The process for detecting the presence of serial correlation is fairly straightforward. In effect, you simply check whether a variable is correlated with lagged versions of itself. There are details in that process, but that’s the main idea. The “autocorrelation” function checks the correlation between a variable and different lags of itself, typically presented as a graph. It is common to then look at the correlations (or a plot of them) and see which lag lengths have nonzero correlations. There is also the “partial autocorrelation” function, which in the context of a single varaible looks at the correlation between \(Y_t\) and \(Y_{t-j}\) while controlling for each of the intermediate lags \(Y_{t-1}, ..., Y_{t-j+1}\).
Keep in Mind
- In most languages, there is a dedicated data format for time series data that must be used with time series commands.
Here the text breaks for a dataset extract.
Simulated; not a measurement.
{"formula": "WNi4Pt", "space_group": "F-43m", "property": "relaxed structure and formation energy", "method": {"name": "r²SCAN", "program": "dft", "known_error": "On magnetic metals in our tests, it missed measured formation enthalpies by 0.08 eV per atom and volumes by 2% on average. Its competing phases and elements may have used any of our builds. Put on one zero, their energies agreed within 0.13 meV per atom in nine of ten, but about one magnetic run in fifty ended in another state."}, "notes": ["A learned potential took the relaxation's first steps, and DFT finished it. No distortion of lower symmetry was looked for, except any that an order of spins or orbitals brings, so the crystal may be unstable against one.", "The values with spin–orbit coupling rest on a further run, with no atom moved and the spins started along c. All the others leave it out.", "The hull is built from a list of measured and predicted phases of these elements, in the same method. Most of those were relaxed by a learned potential and then loosely by DFT, which in a few left the potential's cell as it was.", "In our tests the cohesive energies of 22 transition metals missed by 0.4 eV per atom on average, and a compound carries its elements' errors in proportion.", "The states at the Fermi level are averaged over about 0.1 eV.", "The formation energy is relative to bcc W, ferromagnetic fcc Ni and fcc Pt.", "Our list of phases has no other structure of this formula, so none was compared."], "caution": "Some of these results are doubtful; see the notes after them.", "structure": {"cell": {"a": 6.569}, "sites": [["W", "4a", 0, 0, 0], ["Ni", "16e", 0.6251, 0.6251, 0.6251], ["Pt", "4c", 0.25, 0.25, 0.25]], "relaxed_in": "r²SCAN", "before_relaxation": {"source": "a calculated one from the Alexandria database", "space_group": "F-43m", "cell": {"a": 6.637}, "sites": [["W", "4a", 0, 0, 0], ["Ni", "16e", 0.6253, 0.6253, 0.6253], ["Pt", "4c", 0.25, 0.25, 0.25]]}}, "values": {"formation_energy_eV_per_atom": -0.11, "energy_above_hull_meV_per_atom": 22, "cohesive_energy_eV_per_atom": 5.49, "band_gap_eV": 0.0, "states_at_fermi_level_per_eV_per_atom": 0.72, "unenhanced_sommerfeld_coefficient_mJ_per_K2_per_mol_of_atoms": 1.69, "density_g_per_cm3": 14.38, "volume_Å3_per_atom": 11.81, "magnetic_order": "ferromagnetic", "kind_of_order_is_decided_in_this_method": true, "net_moment_μB_per_formula_unit": 1.16, "formation_energy_with_spin_orbit_eV_per_atom": -0.1, "band_gap_with_spin_orbit_eV": 0.0, "states_at_fermi_level_with_spin_orbit_per_eV_per_atom": 0.69, "dimensions_of_bonding": 3, "is_polar": false, "nearest_neighbours_Å": {"Ni–Ni": 2.32, "Ni–Pt": 2.72, "W–Ni": 2.72}, "neighbours": {"W": "12 Ni at 2.72 Å and 4 Pt at 2.84 Å", "Ni": "6 Ni (3 at 2.32 and 3 at 2.33 Å), 3 W at 2.72 Å and 3 Pt at 2.72 Å [icosahedron]", "Pt": "12 Ni at 2.72 Å and 4 W at 2.84 Å"}, "lowest_mixture_of_other_formulas": [{"formula": "WNi2Pt", "space_group": "Pnma", "share_of_atoms": 0.667, "formation_energy_eV_per_atom": -0.197, "structure_is_by_analogy": true}, {"formula": "Ni", "share_of_atoms": 0.333}], "energy_above_that_mixture_meV_per_atom": 22}, "notes_on_the_results": {"notes": ["DFT often gives a metal weak moments that the real one lacks, so this one's may not be real."]}, "run_times": {"relaxation_and_ground_state": ["The learned potential PET-OMat, first guess at the structure, which DFT may not use (6 atoms): 15 s on 4 vCPUs (AMD EPYC).", "r²SCAN single point, 7 runs (6 atoms): from 8 s (5×5×5 k-mesh, spin-polarised) to 26 s (12×12×12 k-mesh, spin-polarised) on 4 vCPUs (AMD EPYC), summing to 97 s.", "r²SCAN single point, 2 runs (12 atoms, spin-polarised): 12 s (432 k-points, light settings) and 22 s (864 k-points) on 16 vCPUs (AMD EPYC).", "r²SCAN relaxation (6 atoms, 8×8×8 k-mesh, spin-polarised, 5 steps): 16 s on 4 vCPUs (AMD EPYC).", "r²SCAN relaxation (12 atoms, 256 k-points, spin-polarised, 5 steps): 15 s on 16 vCPUs (AMD EPYC).", "r²SCAN single point, 3 runs (spin-polarised, light settings): from 2.2 min (6 atoms, 9×9×9 k-mesh) to 7.1 min (12 atoms, 432 k-points) on 4 vCPUs (AMD EPYC), summing to 16 min.", "r²SCAN single point (12 atoms, 432 k-points, spin-polarised, light settings): 2.2 min on 16 vCPUs (AMD EPYC).", "r²SCAN single point with band energies (6 atoms, 12×12×12 k-mesh, bands at 108 k-points, spin-polarised): 38 s on 4 vCPUs (AMD EPYC).", "r²SCAN single point with density of states (6 atoms, 7×7×7 k-mesh, 14×14×14 k-mesh for the density of states, spin-polarised): 21 s on 4 vCPUs (AMD EPYC).", "r²SCAN+SOC single point with density of states (6 atoms, 7×7×7 k-mesh, 14×14×14 k-mesh for the density of states): 32 s on 16 vCPUs (AMD EPYC).", "Together these used 2.2 vCPU-hours."]}}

See Creating a Time Series Dataset.
Also Consider
- The number of nonzero autocorrelations you find can help inform your choice of time-series model, for example how many autoregressive terms to include in an AR Model.
- For further reading on serial correlation, see here
Implementations
The data we use comes from the Federal Reserve’s Economic Database, using the series on U.S. national defense expenditures and gross investment.
Julia
# Load necessary packages
using StatsBase, CSV, DataFrames
# Import (download) data
data = CSV.read(download("https://github.com/LOST-STATS/lost-stats.github.io/raw/source/Time_Series/Data/FDEFX.csv"), DataFrame)
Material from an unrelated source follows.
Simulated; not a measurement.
{"formula": "LaAg4ZnAl2", "space_group": "R-3m", "property": "orbital make-up of the electronic states", "method": {"name": "r²SCAN, with Löwdin's projections of the states", "program": "our DFT code", "known_error": "In our tests on 61 crystals, our DFT code and VASP agreed within 0.05 eV on a centre and 1 point on a share nine times in ten, but another choice of orbitals often changes a share by 10 to 60% of itself, and typically moves a centre by 0.1 eV, or by 0.3 for an early metal's d and 0.7 for a metal's p."}, "notes": ["Our DFT code projects the states on free atoms' orbitals, made orthogonal by Löwdin's method, and our own script averages over energy, so counts and shares are approximate.", "A shell's centre is the mean energy of the middle 80% of its filled states, over all its element's atoms, and its marks are the means around their 10% and 90% points. Its count includes its share of the bonds, so a formally empty shell has one too.", "In our tests against measurement (in arXiv:1505.05245 and arXiv:2007.11150), r²SCAN put the d states of Zn and Cd 1.6 to 3.2 eV too high.", "Energies are from the Fermi level, and states are counted down to −12 eV, or −17 for La 5d, Zn 3d and Al 3p. A shell may have gaps between its marks, so its centre is a mean and needn't be a level. Weight in a distant band can pull a mark far out, and the centre too.", "Densities of states are of both spins, and are converged to about 5%, except beside narrow peaks and in dips. Those at the Fermi level are averaged over about 0.1 eV, so beside a steep edge they take in its tail.", "The rest of the states lies in shells that aren't named, such as most elements' outer s, or in no orbital, as between the atoms. Most metals' empty p shells aren't projected on, so their neighbours' counts and shares take in part of that weight.", "The d shell of La is wide enough to take in part of the neighbours' states, so its weight in the filled states and at the Fermi level can be too high.", "The f shell of La is empty in the free atom, so its count is mixed in from other states, and its weight in the filled states and at the Fermi level depends much on the projection."], "values": {"filled_shells": {"La 5d": {"electrons_per_atom": 2.2, "centre_eV": -1.72, "lower_mark_eV": -5.6, "upper_mark_eV": -0.2}, "La 4f": {"electrons_per_atom": 0.1, "centre_eV": -1.76, "lower_mark_eV": -5.6, "upper_mark_eV": -0.2}, "Ag 4d": {"electrons_per_atom": 9.8, "centre_eV": -5.42, "lower_mark_eV": -6.5, "upper_mark_eV": -4.5}, "Zn 3d": {"electrons_per_atom": 10.0, "centre_eV": -7.89, "lower_mark_eV": -8.1, "upper_mark_eV": -6.8}, "Al 3p": {"electrons_per_atom": 2.7, "centre_eV": -2.72, "lower_mark_eV": -6.5, "upper_mark_eV": -0.4}}, "states_at_the_fermi_level_per_eV_per_atom": 0.42, "mean_states_per_eV_per_atom_in_ranges_from_the_fermi_level": {"−1.5 to 0 eV": 0.43, "−0.3 to 0 eV": 0.43, "0 to 0.3 eV": 0.39, "0 to 1.5 eV": 0.35}, "shares_at_the_fermi_level_percent": {"Al 3p": 36, "La 5d": 34, "Ag 4d": 8, "La 4f": 2, "the rest": 20}, "states_at_the_fermi_level_per_eV_per_atom_of_its_element": {"La 5d": 1.13, "La 4f": 0.08, "Ag 4d": 0.065, "Zn 3d": 0.007, "Al 3p": 0.61}}, "structure": {"cell": {"a": 4.455, "c": 27.35}, "sites": [["La", "3a", 0, 0, 0], ["Ag", "6c", 0, 0, 0.1356], ["Ag", "6c", 0, 0, 0.4055], ["Zn", "3b", 0, 0, 0.5], ["Al", "6c", 0, 0, 0.243]], "relaxed_in": "r²SCAN", "starting_structure": "a calculated one from the Alexandria database"}, "ground_state": {"method": "r²SCAN", "program": "our DFT code", "energy_above_hull_meV_per_atom": 113, "magnetic_order": "none"}, "notes_on_the_results": {"notes": ["Within 1.5 eV of the Fermi level the density of states, per eV and atom and averaged over about 0.1 eV, is highest (0.51) at −0.50 eV. Within 1.5 eV of the Fermi level it is lowest (0.25) at the upper end of that range."]}, "run_times": {"this_property": ["Our DFT code, r²SCAN single point with density of states (8 atoms, 9×9×9 k-mesh, 17×17×17 k-mesh for the density of states): 22 s on 16 vCPUs (AMD EPYC)."]}}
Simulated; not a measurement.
{"formula": "Sr4Sb2O", "space_group": "I4/mmm", "property": "Seebeck coefficient against doping and temperature", "of": {"carriers": "electrons"}, "method": {"name": "Boltzmann equation at a constant relaxation time, on r²SCAN's bands with spin–orbit coupling and without rVV10", "program": "The DFT code and BoltzTraP2 26.3.1", "known_error": "In our only tests with gaps over 1 eV in r²SCAN, on three oxides and TiCoSb, whose gaps reach 2.2 eV, it fell short of all 14 measured coefficients, typically by a third."}, "notes": ["BoltzTraP2 interpolated the bands from 87 k-points that symmetry leaves distinct, and misses further points near the edges by about 1 meV.", "Each mass is that of one parabolic band with as many electrons and the same conductivity or Seebeck coefficient.", "The values without an axis are for grains of all orientations side by side.", "While one sign of carrier conducts, the coefficient depends on how the relaxation time changes with energy, and not on its length. The second set of values has scattering in proportion to the density of states, which in doped crystals missed measurements by more, nearly always falling short, and sometimes had the wrong sign.", "Doping only moves the Fermi level in the static crystal's bands, which is crude at 10²¹ per cm³. Phonon drag and polarons are left out, and whether the crystal can be so doped or so heated isn't calculated.", "The remaining notes are on the crystal's structure and ground state.", "The gap in r²SCAN+rVV10 is typically 20 to 30% too narrow, by our tests.", "With spin–orbit coupling a gap in r²SCAN+rVV10 is usually too narrow, so it needn't be nearer the real one than the gap without."], "caution": "Some of these results are doubtful; see the notes after them.", "structure": {"cell": {"a": 4.957, "c": 17.214}, "sites": [["Sr", "4c", 0, 0.5, 0], ["Sr", "4e", 0, 0, 0.1682], ["Sb", "4e", 0, 0, 0.362], ["O", "2a", 0, 0, 0]], "relaxed_in": "r²SCAN+rVV10", "starting_structure": "a guess, made by putting other elements into another crystal's structure, and relaxing or resizing it with learned potentials"}, "values": {"net_doping_per_cm3": [1e+18, 1e+19, 1e+20, 1e+21], "seebeck_coefficient_microvolt_per_K": {"300 K": [-340, -158, -47, null], "600 K": [-434, -243, -93, null], "900 K": [-495, -302, -136, null]}, "seebeck_coefficient_with_scattering_by_density_of_states_microvolt_per_K": {"300 K": [-286, -112, -18, null], "600 K": [-375, -185, -41, null], "900 K": [-427, -233, -66, null]}, "seebeck_coefficient_by_axis_microvolt_per_K": {"a": {"300 K": [-339, -157, -47, null], "600 K": [-433, -242, -93, null], "900 K": [-494, -301, -137, null]}, "c": {"300 K": [-347, -165, -52, null], "600 K": [-444, -252, -95, null], "900 K": [-500, -306, -132, null]}}, "conductivity_over_relaxation_time_1e18_per_ohm_m_s": {"300 K": [0.11, 1.0, 8.1, null], "600 K": [0.095, 0.93, 7.7, null], "900 K": [0.085, 0.83, 7.1, null]}, "conductivity_over_relaxation_time_by_axis_1e18_per_ohm_m_s": {"a": {"300 K": [0.14, 1.4, 11, null], "600 K": [0.13, 1.2, 10, null], "900 K": [0.11, 1.1, 9.4, null]}, "c": {"300 K": [0.032, 0.31, 2.9, null], "600 K": [0.03, 0.3, 2.7, null], "900 K": [0.028, 0.28, 2.4, null]}}, "undoped_seebeck_coefficient_microvolt_per_K": {"600 K": -319, "900 K": -231}, "undoped_seebeck_coefficient_with_scattering_by_density_of_states_microvolt_per_K": {"600 K": -790, "900 K": -556}, "undoped_seebeck_coefficient_by_axis_microvolt_per_K": {"a": {"600 K": -344, "900 K": -247}, "c": {"600 K": -136, "900 K": -113}}, "undoped_conductivity_over_relaxation_time_1e18_per_ohm_m_s": {"600 K": 5e-05, "900 K": 0.0039}, "undoped_conductivity_over_relaxation_time_by_axis_1e18_per_ohm_m_s": {"a": {"600 K": 6.6e-05, "900 K": 0.0051}, "c": {"600 K": 1.8e-05, "900 K": 0.0014}}, "undoped_carriers_of_each_sign_per_cm3": {"600 K": 350000000000000.0, "900 K": 3.1e+16}, "fermi_level_above_the_conduction_band_bottom_eV": {"300 K": [-0.04, 0.04, 0.22, null], "600 K": [-0.13, 0.0, 0.2, null], "900 K": [-0.25, -0.07, 0.18, null]}, "conductivity_mass_in_electron_masses": {"300 K": [0.26, 0.28, 0.35, null], "600 K": [0.3, 0.3, 0.37, null], "900 K": [0.33, 0.34, 0.4, null]}, "seebeck_mass_in_electron_masses": {"300 K": [0.3, 0.31, 0.34, null], "600 K": [0.32, 0.32, 0.35, null], "900 K": [0.34, 0.34, 0.38, null]}, "highest_power_factor_over_relaxation_time_1e10_W_per_m_K2_s": {"300 K": 2.6, "600 K": 7.5, "900 K": 18}, "doping_at_that_power_factor_per_cm3": {"300 K": 1e+19, "600 K": 5e+20, "900 K": 7e+20}, "seebeck_coefficient_at_that_power_factor_microvolt_per_K": {"300 K": -140, "600 K": -53, "900 K": -79}, "with_a_coefficient_of_at_least_100_microvolt_per_K": {"highest_power_factor_over_relaxation_time_1e10_W_per_m_K2_s": {"600 K": 7.0, "900 K": 14}, "doping_at_that_power_factor_per_cm3": {"600 K": 4e+19, "900 K": 2e+20}, "seebeck_coefficient_at_that_power_factor_microvolt_per_K": {"600 K": -136, "900 K": -100}}, "gap_of_these_bands_eV": 1.15}, "ground_state": {"method": "r²SCAN+rVV10", "program": "dft", "energy_above_hull_meV_per_atom": 0, "magnetic_order": "none"}, "notes_on_the_results": {"notes": ["The bands have a gap of 1.15 eV, against a gap of 1.32 eV without spin–orbit coupling.", "Within 0.3 eV of their bottom, the conduction bands have minima at the zone-boundary point k = (0, 0, 1) (one valley). Here k is in the reciprocal axes of the conventional cell. Valleys with a barrier of under 15 meV between them count as one.", "The undoped values hang on the gap, and the coefficient above all on the assumption that electrons and holes have the same relaxation time. At 600 and 900 K they hold only for a perfect crystal, since a real one's defects can outnumber so few carriers. At 600 K the coefficient can be tens of μV/K off, since the sums count no state over 18 kT from the Fermi level. At 300 K the gap is too wide for the sums to give them.", "A null Seebeck coefficient at one doping is where the Fermi level would lie over 0.5 eV beyond the gap, which wasn't calculated.", "The highest power factor is sought among the dopings of 10¹⁷ to 10²¹ per cm³ that give the coefficient the carriers' own sign, and leave the Fermi level within 0.5 eV of the gap. At 600 and 900 K it is still rising at one of those limits. At 600 and 900 K its coefficient is under 100 μV/K in size, so the carriers' own conduction of heat would leave a poor thermoelectric.", "The remaining notes are on the crystal's structure and ground state.", "The crystal's relaxation began in space group I4mm with 7 atoms in the primitive cell, and ended within 0.03 Å of the higher symmetry of space group I4/mmm."]}, "run_times": {"this_property": ["r²SCAN single point, 2 runs (7 atoms): 10 s (75 k-points) and 18 s (243 k-points) on 4 vCPUs (AMD EPYC).", "r²SCAN single point with band energies, 4 runs (7 atoms, 75 k-points): from 7 s (bands at 13 k-points) to 19 s (bands at 50 k-points) on 4 vCPUs (AMD EPYC), summing to 45 s.", "r²SCAN+SOC single point with band energies, 3 runs (7 atoms, 75 k-points): from 12 s (bands at 30 k-points) to 15 s (bands at 38 k-points) on 16 vCPUs (AMD EPYC), summing to 41 s.", "BoltzTraP2, band interpolation and Boltzmann transport (7 atoms, 18 bands, 87 irreducible k-points): 5 s on 4 vCPUs (Intel Xeon).", "BoltzTraP2, band interpolation and search for valleys (7 atoms, 18 bands, 87 irreducible k-points): 2 s on 4 vCPUs (Intel Xeon).", "Together these used 16 vCPU-minutes."]}}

# Estimate autocorrelation function (lags 1-12)
acfx = autocor(data.FDEFX, 1:12)
# Estimate partial autocorrelation function (lags 1-12)
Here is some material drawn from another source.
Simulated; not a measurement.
{"material": "P6₃/mmc Ru(0001) on Pm-3m PdCu₃(111)", "family": "joints between two conductors", "design": {"substrate": "PdCu3", "film": "Ru", "fit": 1}, "method": "One abrupt interface between two stoichiometric slabs in vacuum, at 0 K, with the film strained to the substrate. Each crystal was relaxed beforehand in r²SCAN+rVV10 in VASP. The learned potential PET-MAD ranked its faces and endings, and with D3 chose the arrangement, and but for a ferromagnet set the film's thinning and inner displacements and each slab's far face, which DFT holds as they are. r²SCAN+rVV10 in our DFT code (PAW, 480 eV, dipole correction) relaxed up to 6 Å on each side of the interface, and the same atoms of each slab alone, for up to three pairs of endings. The values are those of the pair with the highest work of separation less what its two cuts cost in the potential.", "check_against_measurements": {"summary": "The works were compared with published values for 30 pairs. The 6 pairs of solid elements, whose values rest on estimated surface energies, were 0.27 J/m² off (root mean square), but the 24 of a metal on a carbide, nitride or boride, mostly measured as liquid drops and then raised by 28% (the median by which the solid metals' calculated surface energies exceed their liquids' measured surface tensions), were 1.3 J/m² too high on average, and their differences hardly beat predicting none (1.15 against 1.26 J/m²). The work functions of 41 faces, nearly all of elements, were 0.31 eV off, and 0.11 eV too low on average. Works between other compounds, and the distance, are unchecked. About a fifth of the library was added after this comparison: most of its magnets, ordered alloys and semimetals, every crystal of over 24 atoms, and those with Pr, Nd or a noble gas.", "properties": {"work of separation": {"bar": "missed, with an error in a change of 1.18 J/m², against a bar of 0.45 and 1.44 for predicting no change", "least_change_taken_as_resolved": "1.45 J/m²"}, "contact potential": {"bar": "missed, with an error in a change of 0.41 eV, against a bar of 0.30 and 0.82 for predicting no change", "least_change_taken_as_resolved": "0.45 eV"}}}, "warnings": ["Nothing tests whether the two crystals would react, or whether this interface could be grown. Other faces, endings or oxygen contents can give very different values."], "substrate": {"formula": "PdCu3", "space_group": "Pm-3m", "lattice_lengths_A": [3.665, 3.665, 3.665], "face": "(111)", "cells_in_the_ending": 1, "outer_planes_before_relaxing": "PdCu₃, PdCu₃ at 2.1 Å", "bare_work_function_eV": 4.92}, "film": {"formula": "Ru", "space_group": "P6_3/mmc", "lattice_lengths_A": [2.699, 2.699, 4.267], "face": "(0001)", "cells_in_the_ending": 1, "outer_planes_before_relaxing": "Ru, Ru at 2.1 Å", "bare_work_function_eV": 5.27}, "fit": "4 cells of Ru(0001) on 1 of PdCu₃(111), with [2-1-10] along [10-1], in 23.3 Å² and 48 atoms; the film is strained by −4.0% and −4.0% in the plane and +1.9% along its normal", "values": {"work_of_separation_J_per_m2": 4.32, "shortest_distance_across_A": 2.66, "contact_potential_eV": 0.35}, "standard_errors": {}, "definitions": {"work_of_separation_J_per_m2": "The energy to part the interface into two relaxed slabs, with the film still strained.", "shortest_distance_across_A": "The shortest distance between an atom of the substrate and one of the film.", "contact_potential_eV": "The film's work function less the substrate's, on the bare faces that join."}, "search": ["the learned potential PET-MAD, with D3's dispersion, relaxed 32 placings, and has a work of separation of 4.57 J/m² for this one", "PdCu₃ ends, before relaxing and in one cell of its face, in PdCu₃, PdCu₃ at 2.1 Å", "Ru ends, before relaxing and in one cell of its face, in Ru, Ru at 2.1 Å"], "other_endings": [], "bonding": "shortest distance across 2.66 Å (Ru–Cu, the film's atom first); contacts within 1.17 times their covalent radii and 0.7 Å of both atoms' shortest: Ru–Cu 38.7 per nm² at 2.66–2.67 Å, Ru–Pd 12.9 per nm² at 2.71 Å", "structure": {"cell_A": [[5.183, 0.0, 0.0], [-2.592, 4.489, 0.0], [0.0, 0.0, 38.4]], "symbols": "Pd Cu Cu Cu Pd Cu Cu Cu Pd Cu Cu Cu Pd Cu Cu Cu Pd Cu Cu Cu Pd Cu Cu Cu Ru Ru Ru Ru Ru Ru Ru Ru Ru Ru Ru Ru Ru Ru Ru Ru Ru Ru Ru Ru Ru Ru Ru Ru", "substrate_atoms": 24, "positions_from_the_learned_potential_A": [[2.59, 1.5, 7.47], [-1.32, 3.76, 7.52], [-0.0, 1.47, 7.52], [1.32, 3.76, 7.52], [-0.0, 3.0, 9.59], [3.88, 0.76, 9.59], [2.59, 2.99, 9.59], [1.3, 0.76, 9.59], [0.0, 0.0, 11.68], [1.29, 2.25, 11.69], [-0.0, 4.49, 11.69], [-1.3, 2.25, 11.68], [2.59, 1.5, 13.77], [-1.3, 3.74, 13.78], [0.0, 1.49, 13.78], [1.29, 3.74, 13.78], [0.0, 2.99, 15.89], [3.88, 0.75, 15.86], [2.59, 2.99, 15.86], [1.31, 0.75, 15.86], [0.0, 0.0, 17.92], [1.31, 2.24, 17.98], [2.59, 0.02, 17.98], [3.87, 2.23, 17.98], [-1.29, 2.24, 30.93], [2.6, 1.5, 28.82], [-1.29, 2.24, 26.64], [2.59, 1.5, 24.49], [-1.29, 2.24, 22.3], [2.59, 1.5, 20.18], [1.3, 2.24, 30.93], [0.0, 1.5, 28.82], [1.3, 2.24, 26.64], [0.0, 1.5, 24.48], [1.3, 2.24, 22.3], [0.0, 1.5, 20.19], [-2.59, 4.49, 30.93], [1.3, 3.74, 28.82], [-2.59, 4.49, 26.64], [1.3, 3.74, 24.48], [-2.59, 4.49, 22.3], [1.29, 3.74, 20.19], [0.0, 4.49, 30.93], [-1.29, 3.74, 28.82], [0.0, 4.49, 26.64], [-1.29, 3.74, 24.48], [0.0, 4.49, 22.3], [-1.29, 3.74, 20.19]], "relaxed_positions_A": [[2.59, 1.5, 7.47], [-1.32, 3.76, 7.52], [-0.0, 1.47, 7.52], [1.32, 3.76, 7.52], [-0.0, 3.0, 9.59], [3.88, 0.76, 9.59], [2.59, 2.99, 9.59], [1.3, 0.76, 9.59], [0.0, 0.0, 11.68], [1.29, 2.25, 11.69], [-0.0, 4.49, 11.69], [-1.3, 2.25, 11.68], [2.6, 1.5, 13.78], [-1.29, 3.74, 13.79], [0.0, 1.49, 13.79], [1.3, 3.74, 13.79], [0.01, 2.99, 15.9], [3.89, 0.75, 15.88], [2.6, 2.98, 15.88], [1.31, 0.74, 15.88], [0.01, -0.0, 17.96], [1.32, 2.23, 18.01], [2.6, 0.01, 18.01], [3.88, 2.23, 18.01], [-1.29, 2.24, 30.99], [2.6, 1.49, 28.88], [-1.29, 2.24, 26.7], [2.59, 1.5, 24.51], [-1.29, 2.24, 22.34], [2.6, 1.49, 20.22], [1.3, 2.24, 30.99], [0.01, 1.49, 28.88], [1.3, 2.24, 26.7], [-0.0, 1.5, 24.5], [1.3, 2.24, 22.34], [0.01, 1.5, 20.22], [-2.58, 4.49, 30.99], [1.3, 3.74, 28.88], [-2.59, 4.49, 26.7], [1.29, 3.74, 24.5], [-2.59, 4.49, 22.34], [1.3, 3.73, 20.22], [0.01, 4.49, 30.99], [-1.29, 3.74, 28.88], [0.01, 4.49, 26.7], [-1.3, 3.74, 24.5], [0.01, 4.49, 22.34], [-1.28, 3.73, 20.22]], "largest_force_eV_per_A": 0.006}, "run_times": ["structure search with the learned potential PET-MAD and D3 (48 atoms): 106 s on 16 vCPUs (AMD EPYC).", "r²SCAN+rVV10 relaxation of a slab in our DFT code, 3 runs (24 to 48 atoms): 18 to 106 s each on 16 vCPUs (AMD EPYC).", "r²SCAN+rVV10 single point of a slab in our DFT code, 3 runs (24 to 48 atoms): 31 to 229 s each on 16 vCPUs (AMD EPYC)."]}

pacfx = pacf(data.FDEFX, 1:12)
Python
import pandas as pd
import statsmodels.api as sm
d = pd.read_csv('https://github.com/LOST-STATS/lost-stats.github.io/raw/source/Time_Series/Data/FDEFX.csv')
# Plot the ACF
sm.graphics.tsa.plot_acf(d['FDEFX'])
# Plot the PACF
sm.graphics.tsa.plot_pacf(d['FDEFX'])
# The PACF shows that, while defense expenditures are correlated with defense expenditures
# many periods ago (as shown in the ACF), all of that is explained by a one-period lag.
# The rest of the effect is *through* that one-period lag.
R
Base-R has a well-rounded set of time series functions, including acf()
and pacf()
.
# load in data, pick a variable, and make sure it is in time series format
gov <- read.csv("https://github.com/LOST-STATS/lost-stats.github.io/raw/source/Time_Series/Data/FDEFX.csv")
ts_def <- ts(gov$FDEFX, start=c(1959), end=c(2020), frequency = 1)
# now run the time series data through the autocorrelation function acf()
# which will also produce a plot
acf(ts_def, plot=TRUE, main="Defense Expenditures and Investment, Autocorrelation")
acf(ts_def, plot=FALSE, main="Defense Expenditures and Investment, Autocorrelation")
# or pacf() for a partial autocorrelation
pacf(ts_def, plot=TRUE, main="Defense Expenditures and Investment, Autocorrelation")
# The PACF shows that, while defense expenditures are correlated with defense expenditures
# many periods ago (as shown in the ACF), all of that is explained by a one-period lag.
# The rest of the effect is *through* that one-period lag.
Stata
import delimited "https://github.com/LOST-STATS/lost-stats.github.io/raw/source/Time_Series/Data/FDEFX.csv", clear
* Set the date variable to be quarterly date data
* with qofd picking the quarter from the actual date
g quarter = qofd(date(date, "YMD"))
* tell Stata this is time series data
* Specifically, quarterly data
tsset quarter, quarterly
* Get both the autocorrelation and partial autocorrelation
* (with a text-based graph)
corrgram fdefx
* The PACF shows that, while defense expenditures are correlated with defense expenditures
* many periods ago (as shown in the ACF), all of that is explained by a one-period lag.
* The rest of the effect is *through* that one-period lag.